Former Salmon Arm Waves Masters Swimming Club coach John Hogg was recently recognized for his illustrious coaching career

He is a master of coaching, and has coached masters.

Former Salmon Arm Waves Masters Swimming Club coach John Hogg was recently recognized for his illustrious coaching career.

The Coaching Association of Canada (CAC) presented Hogg with the 2015 Geoff Gowan Lifetime Achievement Award.

The award was handed out at the Petro-Canada Sport Leadership Awards Gala Nov. 13.

“This award means quite a lot to me,” he says. “I had the honour to have met Geoff Gowan, coached alongside him and remained his friend until he passed away in 2013.”

The Geoff Gowan Award was created by the CAC in 1996 and recognizes lifetime contributions to coaching development. It is awarded to coaches who have presented a positive public image of coaching and who have enhanced the role of the coach with the Canadian public.

Hogg says Gowan was instrumental in persuading him, a young “hot-headed” national swim coach in Great Britain to come to Canada in 1974 as part of the ’76 Olympic Games preparations.

Hogg has coached both professionally and as an applied sport psychologist. He coached the Scottish and British National Swim Teams before being recruited to Canada in 1974.
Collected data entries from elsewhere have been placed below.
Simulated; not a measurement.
{"reaction": "TaCl5(NCMe) → TaCl5 + MeCN", "what": "Loss of NCMe from (acetonitrile)pentachlorotantalum as a neutral molecule, in the gas", "ligands": {"NCMe": "acetonitrile"}, "about": "Each species is calculated as one uncharged molecule in vacuum, in its lowest form found, whatever its form in a real solid, liquid or vapour. Molecules are chosen to fill series, and some have never been made.", "series": ["Loss of NCMe from MCl5(NCMe) as a neutral molecule, in the gas", "Loss of L from TaCl5L as a neutral molecule, in the gas"], "method": {"program": "The DFT code, in Gaussian basis sets, with all electrons and scalar relativity (X2C).", "structures": "Shapes, conformers and spins were searched with the learned potential OrbMol-v2. The lowest few of each spin were then relaxed in PBE0-D3(BJ), which also gave the harmonic vibrations. That used x2c-TZVPPall on C and H, and the energies' basis on other atoms.", "energies": "Single points on those structures, each with a search for lower electronic states, in x2c-TZVPPall (quadruple zeta from K on) with added diffuse functions, and with no counterpoise correction. Open shells are unrestricted, and so is a singlet where that lowers it. Each species has the spin that is lowest in ωB97M-V, which is the main method. ωB97M(2) is a double hybrid.", "CCSD(T)": "On restricted Hartree–Fock orbitals, in x2c-TZVPPall, plus MP2's change on going to x2c-QZVPPall with added diffuse functions. Hf to Hg instead have cc-pwCVTZ-PP and cc-pwCVQZ-PP, with core potentials. The valence is correlated, with any shells just under it, and the rest is frozen. It isn't extrapolated to a complete basis.", "thermal_terms": "An ideal gas at 1 bar, of rigid rotors with PBE0-D3(BJ)'s unscaled harmonic vibrations. The entropy of modes under about 100 cm⁻¹ is damped by Grimme's formula. Only one conformer counts, so entropies and free energies of floppy molecules are rough. All the methods share these terms, and the spin–orbit shift.", "charges_and_bond_orders": "Intrinsic charges and spin populations come from the DFT code's own form of intrinsic atomic orbitals, and bond orders are Wiberg–Mayer indices in similar orbitals.", "spin_orbit_coupling": "Its shift is that of self-consistent two-component PBE0, in a triple-zeta basis with spin–orbit core potentials on heavy atoms. A light degenerate radical has its first-order lowering instead, and a free F, Cl or Br atom has its hydride's shift plus that lowering (an atom's from the DFT code's built-in PBE atom)."}, "check_against_measurements": "This reaction counts as unchecked, as the check had too few cases like it. On 25 measured binding enthalpies of neutral ligands (mostly CO on transition metals, and amines and ethers on group 13), ωB97M-V is off by a mean of 13 kJ/mol (12%), and misses the marks that were set beforehand.", "check_of_the_search": "Of 139 random reactions that were searched again, with 2.5 times the effort and other random starts, 0 of 263 species and 2 of 32 saddles came out over 4 kJ/mol lower. The largest fall in a barrier was 41 kJ/mol (13%). The reaction enthalpies moved by a mean of 0.1 kJ/mol (0.04%). That leaves out 1 whose repeat hadn't ended.", "products_less_reactants": {"enthalpy_at_298_K_kJ_per_mol": {"ωB97M-V": 78.1, "PBE0-D3(BJ)": 77.5, "r²SCAN-D4": 77.4, "ωB97M(2)": 82.1, "CCSD(T)": 78.7}, "agreement": "The 5 values agree on its sign. They span 5 kJ/mol, or 6% of ωB97M-V's.", "its_parts_kJ_per_mol": {"ωB97M-V electronic energy": 84.7, "spin–orbit shift": -0.7, "PBE0-D3(BJ) zero-point energy": -4.6, "heating to 298 K": -1.2}, "PBE0-D3(BJ)_entropy_at_298_K_J_per_mol_K": 152, "ωB97M-V_Gibbs_energy_at_1_bar_kJ_per_mol": {"298 K": 33, "500 K": 0, "700 K": -31}, "D3(BJ)_dispersion's_part_of_PBE0's_value_kJ_per_mol": 13.6}, "the_broken_bond_in_PBE0-D3(BJ)": {"ligand": "NCMe", "distances_Å": {"Ta–N": 2.27}, "bond_order": 0.36, "relaxed_force_constant_N_per_m": 102, "ligand's_intrinsic_charge_e": 0.21, "ligand's_Bader_charge_e": 0.07, "electronic_energy_to_part_the_unrelaxed_fragments_kJ_per_mol": 118, "their_relaxation_afterwards_kJ_per_mol": {"the rest": -34, "the ligand": -1}}, "ceilings_on_the_rate": {"method": "A rough ceiling, as no path was searched: the equilibrium constant, times the rate at which the two products would rejoin if every collision of hard spheres 5 Å across did so, and at most kT/h. A barrier to rejoining, a change of spin or the need to line up makes the real rate lower, perhaps by powers of ten. It's the forward rate alone, in the high-pressure limit, so a small molecule at a reactor's pressure can be far slower, and a surface far faster. The rates aren't checked against measurements, and an error of 10 kJ/mol changes one 8-fold at 300 °C. The methods share their entropies, whose error can be tenfold too, and isn't in the spread.", "200 °C": {"log10_of_the_rate_per_s": {"ωB97M-V": 9.3, "PBE0-D3(BJ)": 9.3, "r²SCAN-D4": 9.4, "ωB97M(2)": 8.8, "CCSD(T)": 9.2}, "spread_across_methods_in_powers_of_ten": 0.5, "in_ωB97M-V": {"set_by": "the products' parting", "ΔH_kJ_per_mol": 75, "log10_of_the_prefactor_of_exp(−ΔH/RT)_per_s": 17.6}}, "300 °C": {"log10_of_the_rate_per_s": {"ωB97M-V": 10.8, "PBE0-D3(BJ)": 10.8, "r²SCAN-D4": 10.9, "ωB97M(2)": 10.4, "CCSD(T)": 10.7}, "spread_across_methods_in_powers_of_ten": 0.4, "in_ωB97M-V": {"set_by": "the products' parting", "ΔH_kJ_per_mol": 74, "log10_of_the_prefactor_of_exp(−ΔH/RT)_per_s": 17.5}}, "400 °C": {"log10_of_the_rate_per_s": {"ωB97M-V": 11.8, "PBE0-D3(BJ)": 11.9, "r²SCAN-D4": 11.9, "ωB97M(2)": 11.5, "CCSD(T)": 11.8}, "spread_across_methods_in_powers_of_ten": 0.4, "in_ωB97M-V": {"set_by": "the products' parting", "ΔH_kJ_per_mol": 72, "log10_of_the_prefactor_of_exp(−ΔH/RT)_per_s": 17.4}}}, "species": [{"species": "TaCl5(NCMe)", "name": "(acetonitrile)pentachlorotantalum", "formula": "C2H3Cl5NTa", "spin": "singlet", "starts_relaxed": {"by the learned potential": 48, "by DFT, until clearly higher": 1}, "in_PBE0-D3(BJ)": {"bonds_to_the_centre": [{"ligand": "Cl", "count": 4, "distances_Å": {"Ta–Cl": 2.326}, "bond_order": 0.92, "relaxed_force_constant_N_per_m": 208, "ligand's_intrinsic_charge_e": -0.32}, {"ligand": "Cl", "count": 1, "distances_Å": {"Ta–Cl": 2.263}, "bond_order": 1.08, "relaxed_force_constant_N_per_m": 276, "ligand's_intrinsic_charge_e": -0.23}, {"ligand": "NCMe", "count": 1, "distances_Å": {"Ta–N": 2.27}, "bond_order": 0.36, "relaxed_force_constant_N_per_m": 102, "ligand's_intrinsic_charge_e": 0.21}], "angles_degrees": {"Cl–Ta–Cl": [89, 97, 165], "Cl–Ta–N": [82, 83, 180]}, "centre's_charge_e": {"intrinsic": 1.31, "Bader": 2.7}, "dipole_moment_D": 7.92, "highest_filled_level_eV": -8.14, "orbital_gap_eV": 5.09, "zero_point_energy_kJ_per_mol": 141.0, "entropy_at_298_K_J_per_mol_K": 489, "strongest_harmonic_infrared_bands_[cm⁻¹,km/mol]": [[151, 30], [357, 341], [376, 41], [403, 64], [2446, 127]], "atoms_Å": "Ta 0.000 0.000 0.000; Cl -1.434 1.643 0.810; Cl 1.089 -1.588 -1.305; Cl -1.592 -1.604 0.550; Cl 1.249 1.660 -1.046; Cl 1.283 -0.211 1.852; C -2.757 0.450 -3.967; C -1.938 0.317 -2.790; N -1.288 0.212 -1.858; H -3.342 1.368 -3.904; H -2.121 0.486 -4.852; H -3.432 -0.404 -4.041"}}, {"species": "TaCl5", "name": "tantalum pentachloride", "formula": "Cl5Ta", "spin": "singlet", "starts_relaxed": {"by the learned potential": 16, "by DFT, until clearly higher": 3}, "in_PBE0-D3(BJ)": {"bonds_to_the_centre": [{"ligand": "Cl", "count": 3, "distances_Å": {"Ta–Cl": 2.264}, "bond_order": 1.07, "relaxed_force_constant_N_per_m": 247, "ligand's_intrinsic_charge_e": -0.23}, {"ligand": "Cl", "count": 2, "distances_Å": {"Ta–Cl": 2.313}, "bond_order": 0.95, "relaxed_force_constant_N_per_m": 227, "ligand's_intrinsic_charge_e": -0.3}], "angles_degrees": {"Cl–Ta–Cl": [90, 120, 180]}, "centre's_charge_e": {"intrinsic": 1.3, "Bader": 2.6}, "dipole_moment_D": 0.01, "highest_filled_level_eV": -9.15, "orbital_gap_eV": 5.49, "zero_point_energy_kJ_per_mol": 17.2, "entropy_at_298_K_J_per_mol_K": 399, "strongest_harmonic_infrared_bands_[cm⁻¹,km/mol]": [[140, 9], [166, 10], [371, 182], [409, 194]], "atoms_Å": "Ta 0.000 0.000 0.000; Cl -1.525 -1.192 -1.175; Cl 1.696 -1.302 -0.883; Cl 0.947 1.844 -0.910; Cl -1.696 1.304 0.880; Cl 0.581 -0.656 2.087"}}, {"species": "MeCN", "name": "acetonitrile", "formula": "C2H3N", "smiles": "CC#N", "spin": "singlet"}], "run_times": ["search over shapes, conformers and spins, with the learned potential OrbMol-v2, 3 runs (6 to 12 atoms): 12 to 69 s each on 4 vCPUs (AMD EPYC).", "PBE0-D3(BJ) relaxations and vibrations, in the DFT code (12 atoms): 373 s on 8 vCPUs (AMD EPYC).", "single points in four functionals, with PBE0's charges and bond orders, in the DFT code (12 atoms): 298 s on 8 vCPUs (Intel Xeon).", "PBE0-D3(BJ) relaxations and vibrations, in the DFT code, 2 runs (6 atoms): 22 to 386 s each on 4 vCPUs (AMD EPYC).", "single points in four functionals, with PBE0's charges and bond orders, in the DFT code, 2 runs (6 atoms): 14 to 61 s each on 4 vCPUs (AMD EPYC).", "PBE0 single points without and with spin–orbit coupling, in the DFT code (12 atoms): 17 s on 8 vCPUs (AMD EPYC).", "CCSD(T) in a triple-zeta basis, and MP2 in a quadruple-zeta one, in the DFT code (12 atoms): 291 s on 32 vCPUs (AMD EPYC).", "PBE0 single points without and with spin–orbit coupling, in the DFT code, 2 runs (6 atoms): 4 to 8 s each on 4 vCPUs (AMD EPYC).", "CCSD(T) in a triple-zeta basis, and MP2 in a quadruple-zeta one, in the DFT code (6 atoms): 49 s on 16 vCPUs (AMD EPYC).", "CCSD(T) in a triple-zeta basis, and MP2 in a quadruple-zeta one, in the DFT code (6 atoms): 6 s on 4 vCPUs (AMD EPYC).", "PBE0-D3(BJ) single points of the two unrelaxed fragments, in the DFT code (6 atoms): 40 s on 4 vCPUs (AMD EPYC)."]}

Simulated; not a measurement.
{"formula": "NH4BC4N4", "space_group": "I4_1/a", "property": "spin–orbit splittings at the band edges", "method": {"name": "r²SCAN with spin–orbit coupling", "program": "dft", "known_error": "In our tests on 11 semiconductors with no atom heavier than tellurium, r²SCAN's split-off energies were typically 5% under the measured ones (in Carrier and Wei, arXiv:cond-mat/0403409), while its gaps are usually too narrow, and its spin splittings have had only one test against measurement (Sakano et al., arXiv:1205.3005)."}, "notes": ["The bands, and so the gap, were made self-consistent with spin–orbit coupling, with no atom moved.", "The crystal has an inversion, which with time reversal keeps every level twofold, so no band's spins are split.", "Coordinates of k are in the reciprocal axes of the conventional cell.", "The remaining notes are on the crystal's structure and ground state.", "In a crystal of molecules, the gap in r²SCAN+rVV10 was typically 35 to 45% narrower than by G₀W₀ in our tests."], "values": {"r²SCAN_gap_without_the_coupling_eV": 6.58, "r²SCAN_gap_with_the_coupling_eV": 6.58, "valence_top_at": "zone-boundary point k = (0, 0, 1)", "conduction_bottom_at": "near k = (0.14, 0.5, 0.03)", "valence_spin_splitting_meV": 0, "valence_spin_splitting_coefficient_α_eV_Å": 0, "conduction_spin_splitting_meV": 0, "conduction_spin_splitting_coefficient_α_eV_Å": 0}, "structure": {"origin_choice": 2, "cell": {"a": 6.969, "c": 14.326}, "sites": [["C", "16f", 0.1113, 0.1006, 0.1884], ["H", "16f", 0.0776, 0.1592, 0.5829], ["B", "4a", 0, 0.25, 0.125], ["N", "4b", 0, 0.25, 0.625], ["N", "16f", 0.1923, 0.4917, 0.7655]], "relaxed_in": "r²SCAN+rVV10", "starting_structure": "a measured one from the Crystallography Open Database"}, "ground_state": {"method": "r²SCAN+rVV10", "program": "dft", "energy_above_hull_meV_per_atom": 377, "magnetic_order": "none"}, "notes_on_the_results": {"notes": ["Without the coupling, neither edge is a threefold level that lies clear of the other bands, so no split-off energy is given.", "The remaining notes are on the crystal's structure and ground state.", "Its volume ends 7% smaller than in the measured structure from which it began. The calculation leaves out thermal and zero-point expansion."]}, "run_times": {"this_property": ["r²SCAN single point (28 atoms, 32 k-points): 7 s on 4 vCPUs (Intel Xeon).", "r²SCAN single point (28 atoms, 128 k-points): 3 s on 16 vCPUs (AMD EPYC).", "r²SCAN single point with band energies, 2 runs (28 atoms, 32 k-points): 3 s (bands at 34 k-points) and 4 s (bands at 31 k-points) on 16 vCPUs (AMD EPYC).", "r²SCAN single point with band energies (28 atoms, 32 k-points, bands at 15 k-points): 10 s on 4 vCPUs (Intel Xeon).", "r²SCAN+SOC single point with band energies (28 atoms, 32 k-points, with a search for the band edges over many further k-points): 17 s on 16 vCPUs (Intel Xeon).", "Together these used 8.3 vCPU-minutes."]}}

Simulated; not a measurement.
{"material": "amorphous Pr₀.₉Sr₀.₁O₁.₄₅ on GaN", "family": "amorphous insulators on GaN and silicon carbide", "design": {"channel": "GaN", "host": "Pr", "guest": "Sr", "share": 0.1, "nitrogen": 0}, "what": "one periodic stack of partly crystallised Pr₀.₉Sr₀.₁O₁.₄₅ and GaN(0001), with two interfaces", "formula": "Ga120Pr36Sr4H18N120O67", "method": "Quenched from the melt with the learned potential PET-MAD, and partly relaxed in r²SCAN (our DFT code) with the channel's inner planes held. The barriers use this stack's line-up, HSE06 edges for the channel, and dielectric-dependent PBE0 edges for the vibrating glass. The channel is two mirrored halves, whose backs are capped with hydrogen and face each other across a gap.", "check_against_measurements": {"summary": "Barriers for holes were compared with 18 photoemission values from three groups, mostly of simple oxides on GaN. A change of insulator within one group's values was 0.63 eV off, against 1.03 eV for predicting no change, but among the metal oxides alone it was hardly better than predicting no change. Barriers for electrons failed the same check (1.6 eV off, no better than no change), and oxynitrides, the interface's own dipole and the other properties are unchecked.", "properties": {"barrier for holes": {"bar": "missed, with an error in a change of 0.63 eV, where 0.5 was allowed and predicting no change gives 1.03", "least_change_taken_as_resolved": "0.65 eV"}}, "failed": {"barrier for electrons": "an error in a change of 1.63 eV, against a bar of 0.50 and 1.60 for predicting no change"}}, "known_limit": "Against 12 measured cases on GaN and SiC, ten of this method's conduction edges were within about 0.8 eV, as often high as low. MgO's was about 3 eV too low, and that of an oxide of Al and Ti 1.5 eV too high. So a change in the barrier for electrons between insulators was no better than predicting none. Where our DFT code holds a lanthanide's 4f shell in the core, it uses pslibrary's PAW files with an added f projector. That projector was set by agreement with VASP, so a repeat in VASP isn't wholly independent.", "caveats": ["The learned potential treated Pr as La. DFT has Pr with its 4f shell in the core, so the edges leave out any 4f levels.", "By our own rule, a cell is partly crystallised if its cations' strongest Bragg peak is over half a perfect crystal's. Glassy ones have 0.15 to 0.4 of it, and some lie between.", "The hybrid's gaps of these glasses can miss those of real films by about 2 eV either way. Silica's is 9.9 eV against a measured 8.9 (Afanas'ev and Stesmans, 2000), and MgO's barriers on GaN are 2.3 eV for holes and 0.1 for electrons, against a measured 1.2 and 2.8 (Supardan and colleagues, 2019)."], "caution": "Some of these results are doubtful; see the notes after them.", "quench_ps": 13.8, "partly_crystallised": true, "strongest_bragg_peak_of_the_cations": 0.542, "barriers_ev": {"electrons": 1.866, "holes": -0.12}, "r2scan_gap_at_one_k_point_ev": 1.636, "largest_force_left_ev_angstrom": 0.341, "structure_from_learned_potential": {"lattice_angstrom": [[9.567, 5.524, 0.0], [-9.567, 5.524, 0.0], [0.0, 0.0, 49.502]], "sites_fractional": [["Ga", 0.0048, 0.5067, 0.5683], ["Ga", 0.1714, 0.832, 0.5664], ["Ga", 0.0092, 0.0099, 0.5697], ["Ga", 0.1669, 0.337, 0.567], ["Ga", 0.3407, 0.6685, 0.5683], ["Ga", 0.3461, 0.1649, 0.5654], ["Ga", 0.4966, 0.4945, 0.5664], ["Ga", 0.6758, 0.8472, 0.5696], ["Ga", 0.4995, 0.0001, 0.5572], ["Ga", 0.6657, 0.3338, 0.557], ["Ga", 0.8242, 0.6655, 0.5681], ["Ga", 0.8344, 0.1765, 0.5682], ["N", 0.1729, 0.6674, 0.554], ["N", 0.3316, 0.9963, 0.5511], ["N", 0.177, 0.1709, 0.555], ["N", 0.3344, 0.5013, 0.5536], ["N", 0.5058, 0.836, 0.5539], ["N", 0.5013, 0.3347, 0.551], ["N", 0.6623, 0.6712, 0.555], ["N", 0.8422, 0.0111, 0.5554], ["N", 0.6669, 0.167, 0.5516], ["N", 0.8342, 0.5029, 0.5543], ["N", 0.9989, 0.833, 0.5563], ["N", 1.0, 0.3385, 0.5541], ["Ga", 0.1681, 0.6666, 0.5147], ["Ga", 0.3306, 0.9993, 0.5122], ["Ga", 0.167, 0.1671, 0.515], ["Ga", 0.3329, 0.4999, 0.5145], ["Ga", 0.5006, 0.8298, 0.5136], ["Ga", 0.4976, 0.3338, 0.5121], ["Ga", 0.6659, 0.6674, 0.5151], ["Ga", 0.8349, 0.0012, 0.5154], ["Ga", 0.669, 0.1665, 0.5117], ["Ga", 0.8371, 0.5039, 0.5136], ["Ga", 0.9997, 0.8341, 0.5155], ["Ga", 0.0005, 0.3343, 0.5147], ["N", 0.0, 0.5, 0.5014], ["N", 0.1667, 0.8333, 0.5014], ["N", 0.0, 0.0, 0.5014], ["N", 0.1667, 0.3333, 0.5014], ["N", 0.3333, 0.6667, 0.5014], ["N", 0.3333, 0.1667, 0.5014], ["N", 0.5, 0.5, 0.5014], ["N", 0.6667, 0.8333, 0.5014], ["N", 0.5, 0.0, 0.5014], ["N", 0.6667, 0.3333, 0.5014], ["N", 0.8333, 0.6667, 0.5014], ["N", 0.8333, 0.1667, 0.5014], ["Ga", 0.0, 0.5, 0.4619], ["Ga", 0.1667, 0.8333, 0.4619], ["Ga", 0.0, 0.0, 0.4619], ["Ga", 0.1667, 0.3333, 0.4619], ["Ga", 0.3333, 0.6667, 0.4619], ["Ga", 0.3333, 0.1667, 0.4619], ["Ga", 0.5, 0.5, 0.4619], ["Ga", 0.6667, 0.8333, 0.4619], ["Ga", 0.5, 0.0, 0.4619], ["Ga", 0.6667, 0.3333, 0.4619], ["Ga", 0.8333, 0.6667, 0.4619], ["Ga", 0.8333, 0.1667, 0.4619], ["N", 0.1667, 0.6667, 0.4489], ["N", 0.3333, 1.0, 0.4489], ["N", 0.1667, 0.1667, 0.4489], ["N", 0.3333, 0.5, 0.4489], ["N", 0.5, 0.8333, 0.4489], ["N", 0.5, 0.3333, 0.4489], ["N", 0.6667, 0.6667, 0.4489], ["N", 0.8333, 1.0, 0.4489], ["N", 0.6667, 0.1667, 0.4489], ["N", 0.8333, 0.5, 0.4489], ["N", 0.0, 0.8333, 0.4489], ["N", 1.0, 0.3333, 0.4489], ["Ga", 0.1667, 0.6667, 0.4094], ["Ga", 0.3333, 1.0, 0.4094], ["Ga", 0.1667, 0.1667, 0.4094], ["Ga", 0.3333, 0.5, 0.4094], ["Ga", 0.5, 0.8333, 0.4094], ["Ga", 0.5, 0.3333, 0.4094], ["Ga", 0.6667, 0.6667, 0.4094], ["Ga", 0.8333, 1.0, 0.4094], ["Ga", 0.6667, 0.1667, 0.4094], ["Ga", 0.8333, 0.5, 0.4094], ["Ga", 0.0, 0.8333, 0.4094], ["Ga", 1.0, 0.3333, 0.4094], ["N", 0.0, 0.5, 0.3965], ["N", 0.1667, 0.8333, 0.3965], ["N", 0.0, 0.0, 0.3965], ["N", 0.1667, 0.3333, 0.3965], ["N", 0.3333, 0.6667, 0.3965], ["N", 0.3333, 0.1667, 0.3965], ["N", 0.5, 0.5, 0.3965], ["N", 0.6667, 0.8333, 0.3965], ["N", 0.5, 0.0, 0.3965], ["N", 0.6667, 0.3333, 0.3965], ["N", 0.8333, 0.6667, 0.3965], ["N", 0.8333, 0.1667, 0.3965], ["Ga", 0.0, 0.5, 0.3569], ["Ga", 0.1667, 0.8333, 0.3569], ["Ga", 0.0, 0.0, 0.3569], ["Ga", 0.1667,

In 1976, he was selected to coach Canada’s Olympic Swim Team, in favour of an Aussie and American coach, recalls Hogg.

After the Games in Montreal, Hogg relocated to Edmonton to coach for the University of Alberta, and was privileged to work with many successful teams from 1975 to 1988.

In 1990, Hogg was appointed a full professor at the University of Alberta, teaching sports psychology and performance enhancement both at the undergraduate and graduate levels.

“Receiving my doctorate in sport psychology would not have been possible had I stayed in the U.K., and I am grateful to have had the opportunity to do so in Canada.”

Hogg says in his early days he was fascinated with the mental side of sport, which is why he dedicated so many years to the craft.

“I recognized early on in my coaching career that a player’s skills and physical ability could only get them so far.”

He saw the importance of the mental.

“I recognized that anyone can have the talent to reach the pinnacle of their sport, but as a coach it was my responsibility to open the mental door to their ability and talent,” he said.

His expertise, particularly in the area of mental preparation and performance psychology, led to many invitations to major conferences and seminars  around the world.

He has also published extensively, both in research and popular journals, and served as mentor to many young, aspiring coaches.

“In my day of coaching, having a former player become a coach would’ve been unheard of. Back then if a coach was willing to learn the art and science behind coaching they could dedicate themselves to becoming a great coach.”

Since retiring from the University of Alberta in 2003 and relocating to British Columbia, he continues to offer his expertise to performers, individual athletes, teams, coaches, parents, and officials in a variety of sports at the developmental and elite levels throughout the province.

He still occasionally presents at coaches conferences both in Alberta and B.C.

He says he feels obligated to give back what was given to him more than 40 years ago.

“I have been privileged to work here and with so many great people over the years.”